The offsetting mechanism - where employees’ retirement funds are used to cover their severance or long-service payments by the employers when their job is terminated, or ends - saw 43,500 employees lose a total of HK$3 billion in 2014, according to statistics in the public consultation on retirement protection.

But Wong Shek-hung, advocacy officer at Oxfam Hong Kong, criticised that the government still refuse tto commit to cancelling the mechanism, despite of it being obviously detrimental to helping employees save up for retirement.

“As long as the offsetting mechanism exists, the working class employees will continue to suffer,” said Hung, in a radio show yesterday.

An average of 94 per cent of the employers’ contribution to MPF used up in offsetting, the consultation revealed.

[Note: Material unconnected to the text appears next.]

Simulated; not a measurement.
{"formula": "Bi4SnS7", "space_group": "P2_1/m", "property": "relaxed structure and formation energy", "method": {"name": "r²SCAN+rVV10", "program": "dft", "known_error": "On layered crystals in our tests, it missed measured formation enthalpies by 0.08 eV per atom and volumes by 1.9% on average. Its competing phases and elements may have used any of our builds. Put on one zero, their energies agreed within 0.13 meV per atom in nine of ten, but about one magnetic run in fifty ended in another state."}, "notes": ["A learned potential took the relaxation's first steps, and DFT finished it. No distortion of lower symmetry was looked for, except any that an order of spins or orbitals brings, so the crystal may be unstable against one.", "The values with spin–orbit coupling rest on a further run, with no atom moved. All the others leave it out. In our tests on four compounds of Pb, formation energies lay 0.12 eV per atom below measured enthalpies on average without the coupling, and 0.03 below with it.", "The hull is built from a list of measured and predicted phases of these elements, in the same method. Most of those were relaxed by a learned potential and then loosely by DFT, which in a few left the potential's cell as it was.", "Without spin–orbit coupling, which lowers free atoms of Tl, Pb, Bi and Po, the cohesive energy is too high.", "A label such as Bi1 counts that element's sites, in the structure's order.", "The formation energy is relative to rhombohedral Bi, grey Sn and orthorhombic S₈.", "Its two gaps alone don't show whether spin–orbit coupling has inverted the bands.", "Without spin–orbit coupling, the gap in r²SCAN+rVV10 of a compound of Pb, Bi or Po can be far wider than the real one, as it is in PbTe and Bi₂Te₃.", "With spin–orbit coupling a gap in r²SCAN+rVV10 is usually too narrow, unless the bands are inverted, so it needn't be nearer the real one than the gap without."], "values": {"formation_energy_eV_per_atom": -0.439, "energy_above_hull_meV_per_atom": 26, "cohesive_energy_eV_per_atom": 3.37, "band_gap_eV": 0.84, "gap_is_direct": false, "least_direct_gap_eV": 1.01, "density_g_per_cm3": 6.42, "volume_Å3_per_atom": 25.41, "magnetic_order": "none", "formation_energy_with_spin_orbit_eV_per_atom": -0.339, "band_gap_with_spin_orbit_eV": 0.48, "least_direct_gap_with_spin_orbit_eV": 0.65, "dimensions_of_bonding": 2, "is_polar": false, "nearest_neighbours_Å": {"Bi–S": 2.53, "Sn–S": 2.71}, "neighbours": {"Bi1": "5 S (1 at 2.53, 2 at 2.65 and 2 at 3.11 Å) [1 more S at 3.44 Å]", "Bi2": "7 S at 2.66 to 3.40 Å", "Bi3": "6 S (1 at 2.65, 4 at 2.83 and 1 at 3.20 Å) [1 more S at 3.72 Å]", "Bi4": "7 S (5 at 2.59 to 2.98 and 2 at 3.43 Å)", "Sn": "7 S (3 at 2.71 to 2.75 and 4 at 3.13 to 3.25 Å) [1 more S at 3.87 Å]", "S1": "5 Bi (2 at 2.65, 1 at 3.20 and 2 at 3.43 Å, the nearest two 98° apart)", "S2": "2 Bi at 2.53 and 3.40 Å and 2 Sn at 2.75 Å", "S3": "3 Bi (1 at 2.71 and 2 at 2.73 Å)", "S4": "3 Bi (2 at 2.66 and 1 at 3.01 Å, the nearest two 97° apart) and 2 Sn at 3.25 Å", "S5": "3 Bi (1 at 2.65 and 2 at 2.83 Å) and 2 Sn at 3.13 Å", "S6": "1 Sn at 2.71 Å and 4 Bi (2 at 2.83 and 2 at 3.11 Å)", "S7": "5 Bi (1 at 2.59, 2 at 2.98 and 2 at 3.06 Å)"}, "shortest_distances_of_other_pairs_Å": {"Bi–Bi": 3.76}, "lowest_mixture_of_other_formulas": [{"formula": "Bi2S3", "space_group": "Pnma", "share_of_atoms": 0.833, "formation_energy_eV_per_atom": -0.454, "structure_is_from": "the Materials Project"}, {"formula": "SnS", "space_group": "Pnma", "share_of_atoms": 0.167, "formation_energy_eV_per_atom": -0.522, "structure_is_from": "the Materials Project"}], "energy_above_that_mixture_meV_per_atom": 26}, "structure": {"cell": {"a": 11.091, "b": 4.001, "c": 14.211, "beta": 104.75}, "sites": [["Bi", "2e", 0.0599, 0.25, 0.1145], ["Bi", "2e", 0.3306, 0.25, 0.5128], ["Bi", "2e", 0.3381, 0.25, 0.9486], ["Bi", "2e", 0.921, 0.25, 0.3683], ["Sn", "2e", 0.6111, 0.25, 0.7754], ["S", "2e", 0.0547, 0.25, 0.8218], ["S", "2e", 0.2396, 0.25, 0.2657], ["S", "2e", 0.252, 0.25, 0.6781], ["S", "2e", 0.5255, 0.25, 0.3992], ["S", "2e", 0.5179, 0.25, 0.1122], ["S", "2e", 0.7676, 0.25, 0.9565], ["S", "2e", 0.8853, 0.25, 0.5415]], "relaxed_in": "r²SCAN+rVV10", "before_relaxation": {"source": "a guess, made by putting other elements into another crystal's structure, and relaxing or resizing it with learned potentials", "space_group": "P2_1/m", "cell": {"a": 11.032, "b": 4.018, "c": 14.927, "beta": 104.16}, "sites": [["Bi", "2e", 0.0533, 0.25, 0.1168], ["Bi", "2e", 0.3346, 0.25, 0.5161], ["Bi", "2e", 0.3392, 0.25, 0.9581], ["Bi", "2e", 0.9231, 0.25, 0.3747], ["Sn", "2e", 0.6188, 0.25, 0.7786], ["S", "2e", 0.0628, 0.25, 0.8232], ["S", "2e", 0.2347, 0.25, 0.2612], ["S", "2e", 0.2486, 0.25, 0.6708], ["S", "2e", 0.5219, 0.25, 0.3995], ["S", "2e", 0.5265, 0.25, 0.1084], ["S", "2e", 0.7707, 0.25, 0.9507], ["S", "2e", 0.8821, 0.25, 0.538]]}}, "notes_on_the_results": {"notes": ["Through its 5 to 7 S, each Bi shares faces with 0 to 2 Bi, edges with 4 to 7 Bi and 0 to 3 Sn, and corners with 3 to 7 Bi and 0 to 2 Sn. Through its 7 S, Sn shares faces with 2 Sn, edges with 8 Bi, and corners with 4 Bi.", "The strongest bonds, judged by their lengths, form layers and chains, and the shortest contact between those is Bi–S at 3.20 Å. That joins two of one kind of part, and not parts of different kinds.", "Another structure of this formula, one built by analogy with a form of Bi₄SnTe₇, in space group P-3m1, lies 16 meV per atom above the crystal.", "No moments survive from a start with parallel spins.", "The band gap is indirect, from Γ to a point near k = (0.39, 0, −0.23). At their nearest, the two edges' k-points lie 0.23 Å⁻¹ apart. The least direct gap lies at a point near k = (0.3, 0, −0.2). Here k is in the reciprocal axes of the conventional cell."]}, "run_times": {"relaxation_and_ground_state": ["The learned potential PET-MAD, first guess at the structure, which DFT may not use (24 atoms): 14 s on 4 vCPUs (AMD EPYC).", "r²SCAN+rVV10 single point, 2 runs (24 atoms): 7 s (24 k-points) and 11 s (18 k-points, spin-polarised) on 16 vCPUs (AMD EPYC).", "r²SCAN+rVV10 relaxation, 3 runs (24 atoms): from 17 s (72 k-points, 2 steps) to 38 s (36 k-points, 8 steps) on 16 vCPUs (AMD EPYC), summing to 79 s.", "r²SCAN+rVV10 single point with band energies, 4 runs (24 atoms, 42 k-points): from 11 s (bands at 10 k-points) to 27 s (bands at 83 k-points) on 16 vCPUs (AMD EPYC), summing to 67 s.", "r²SCAN+rVV10+SOC single point with band energies, 2 runs (24 atoms, 24 k-points): 27 s (with a search for the band edges over many further k-points) and 37 s (bands at 15 k-points) on 16 vCPUs (AMD EPYC).", "Together these used 62 vCPU-minutes."]}}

And for employees who have a monthly income of HK$7,100 or less - which mean they don’t need to contribute to MPF, only their employers do - this would mean when they leave their job, they leave with no retirement funds saved up at all, because the funds are used to pay off severance or long-service payments.

However, the government stated in the consultation that offsetting is “a complicated matter”, and “cannot be simply retained or done-away with”, and said that the consultation was to “see if employers and employees can come to a compromise and balanced decision”.

Wong said the unjust system had costed the lowest tier of the working class to lose even their meagre retirement savings kept in the MPF system, and said the government should work towards completely abolishing the mechanism.

Chief Secretary Carrie Lam Cheng Yuet-ngor denied that the government is shirking away from the offsetting mechanism debate, and that the government “has the determination to deal with the issue”, but that it would take a long-term discussion and examination over whether abolishing it would create big problems for employers.